Tag Archives: WPS

WPS Brute Force follow-up information

On January 1st we posted a little bit of information regarding the Wi-Fi Protected Setup (WPS) brute force vulnerability. As a follow-up, I have performed a bit more research and analysis on the vulnerability and the attack tools. Here is a list of resources you might want to check out for more information: 

No Strings Attached Podcast 

I was privileged enough to participate in the @NSAShow’s episode 2 podcast: Wi-Fi Protected Setup, Battered or Broken? I highly recommend giving the podcast a listen as it contains a lot of good information. I’d also like to thank the host @revolutionwifi and the other guest @matthewsgast for a fun and insightful 45 minutes. 

Simply Wi-Fi 

We’ve already shared my video demonstration of how a WPS brute force attack works. Since then, I’ve created another video, seen below, demonstrating the use of a tool that identifies vulnerable wireless routers. I’ve also taken some frame captures of an attack and provided an explanation of the frames at different stages of the attack. Sample frames have also been made available for anyone who wants to take a closer look in Wireshark.


United States Computer Response Team (US-Cert) 

Here is the original vulnerability note created on December 27, 2011. It details the basic purpose of WPS and describes the vulnerability. 

Dan C.

If you are aware of any additional resources, please share them in the comments section below.

WPS Brute Force Concerns and Solution

Recently, a white paper was written by Stefan Viehböck which documented a few implentation weaknesses in the Wi-Fi Alliance’s Wi-Fi Protected Setup (WPS). Immediately following the release of the whitepaper, a new tool (called Reaver) was released publicly that could be used to brute force the WPS PIN, and therefore, gain access to the WPA/WPA2 pre-shard key (PSK). The attack takes 4-10 hours on average and has an extremely high success rate.

What does this mean for you?

If you are a home user with a relatively new wireless router, you are probably susceptible to this attack. Basically, if your wireless router is WPS-capable you should assume you are vulnerable.

How do you defend against this attack?

The solution is quite simple: disable WPS on your wireless router. This renders the attack useless and it becomes a non-issue for you.

Hey, wait a minute. How come you only mentioned home users?

WPS is a system designed specifically for non-technical people. It is widely implemented in SOHO wireless routers but is generally not an enterprise wireless feature. If you happen to be running SOHO gear in the enterprise, then you will need to see if you are vulnerable as well.

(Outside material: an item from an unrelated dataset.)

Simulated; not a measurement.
{"formula": "RhSn4", "space_group": "Ccce", "property": "relaxed structure and formation energy", "method": {"name": "r²SCAN", "program": "dft", "known_error": "On alloys and other crystals with few anions or none in our tests, it missed measured formation enthalpies by 0.05 eV per atom and volumes by 1.5% on average. Its competing phases and elements may have used any of our builds. Put on one zero, their energies agreed within 0.13 meV per atom in nine of ten, but about one magnetic run in fifty ended in another state."}, "notes": ["A learned potential took the relaxation's first steps, and DFT finished it. No distortion of lower symmetry was looked for, except any that an order of spins or orbitals brings, so the crystal may be unstable against one.", "The values with spin–orbit coupling rest on a further run, with no atom moved. All the others leave it out.", "The hull is built from a list of measured and predicted phases of these elements, in the same method. Most of those were relaxed by a learned potential and then loosely by DFT, which in a few left the potential's cell as it was.", "In our tests the cohesive energies of 22 transition metals missed by 0.4 eV per atom on average, and a compound carries its elements' errors in proportion.", "The states at the Fermi level are averaged over about 0.1 eV.", "The formation energy is relative to fcc Rh and grey Sn.", "r²SCAN puts grey tin, the reference for Sn, about 0.1 eV per atom too far below white tin, the metal (against the real difference in Mehl et al., arXiv:2010.07168). So a metal's formation energy can be about 0.1 eV too high for each Sn atom, as our fit to measured intermetallics also finds, with a wide scatter. That changes its energy above the hull only where elemental Sn is a competing phase."], "values": {"formation_energy_eV_per_atom": -0.204, "energy_above_hull_meV_per_atom": 41, "cohesive_energy_eV_per_atom": 3.9, "band_gap_eV": 0.0, "states_at_fermi_level_per_eV_per_atom": 0.4, "unenhanced_sommerfeld_coefficient_mJ_per_K2_per_mol_of_atoms": 0.93, "density_g_per_cm3": 8.26, "volume_Å3_per_atom": 23.24, "magnetic_order": "none", "formation_energy_with_spin_orbit_eV_per_atom": -0.199, "band_gap_with_spin_orbit_eV": 0.0, "states_at_fermi_level_with_spin_orbit_per_eV_per_atom": 0.39, "dimensions_of_bonding": 3, "is_polar": false, "nearest_neighbours_Å": {"Rh–Sn": 2.75}, "neighbours": {"Rh": "8 Sn (4 at 2.75 and 4 at 2.76 Å)", "Sn": "2 Rh at 2.75 and 2.76 Å and 7 Sn at 2.99 to 3.27 Å"}, "lowest_mixture_of_other_formulas": [{"formula": "RhSn2", "space_group": "Fm-3m", "share_of_atoms": 0.6, "formation_energy_eV_per_atom": -0.407, "structure_is_by_analogy": true}, {"formula": "Sn", "share_of_atoms": 0.4}], "energy_above_that_mixture_meV_per_atom": 41}, "structure": {"origin_choice": 2, "cell": {"a": 6.309, "b": 11.713, "c": 6.29}, "sites": [["Rh", "4a", 0, 0.25, 0.25], ["Sn", "16i", 0.1821, 0.1223, 0.5695]], "relaxed_in": "r²SCAN", "before_relaxation": {"source": "a calculated one from the Open Quantum Materials Database", "space_group": "Ccce", "origin_choice": 2, "cell": {"a": 6.402, "b": 11.575, "c": 6.388}, "sites": [["Rh", "4a", 0, 0.25, 0.25], ["Sn", "16i", 0.1744, 0.1239, 0.5753]]}}, "notes_on_the_results": {"notes": ["Another structure of this formula, one from the Materials Project in space group P3_121, lies 16 meV per atom below the crystal. That structure has a formation energy of −0.220 eV per atom and 23.4 Å³ per atom, and is listed with 15 atoms in its primitive cell. On its own mesh of k-points, that structure's gap is zero in r²SCAN.", "Another structure of this formula, one from the Materials Project in space group I4_1/acd, lies 1 meV per atom below the crystal, which counts as a tie, and has nearly the same volume.", "The relaxed crystal is itself among the listed phases, one built by analogy.", "No lower state came from starting with parallel or opposed spins."]}, "run_times": {"relaxation_and_ground_state": ["The learned potential PET-MAD, first guess at the structure, which DFT may not use (10 atoms): 16 s on 4 vCPUs (AMD EPYC).", "r²SCAN single point, 7 runs (10 atoms): from 11 s (128 k-points, light settings) to 32 s (128 k-points, spin-polarised, light settings) on 4 vCPUs (Intel Xeon), summing to 2.5 min.", "r²SCAN single point, 4 runs (20 atoms, spin-polarised, light settings): from 15 s to 28 s (both of those: 64 k-points) on 16 vCPUs (Intel Xeon), summing to 85 s.", "r²SCAN relaxation (10 atoms, 180 k-points, 5 steps): 14 s on 16 vCPUs (Intel Xeon).", "r²SCAN single point with band energies (10 atoms, 200 k-points, bands at 172 k-points): 17 s on 16 vCPUs (Intel Xeon).", "r²SCAN single point with density of states (10 atoms, 90 k-points, 720-point k-mesh for the density of states): 18 s on 16 vCPUs (Intel Xeon).", "r²SCAN+SOC single point with density of states (10 atoms, 90 k-points, 720-point k-mesh for the density of states): 50 s on 16 vCPUs (Intel Xeon).", "Together these used 60 vCPU-minutes."]}}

Just how easy is it to perform the attack?

Easy. Here is a quick video demonstration showing how the attack works, and how to protect against it. This video was created using freely, and readily available how-to documentation on the reaver code page.

The Bottom Line

If you are running enterprise gear, you probably have nothing to worry about. If you are running SOHO gear, then you need to look into this a bit further. Increasing the length and complexity of your PSK does not protect against this attack. You need to disable WPS until the protocol can be strengthened.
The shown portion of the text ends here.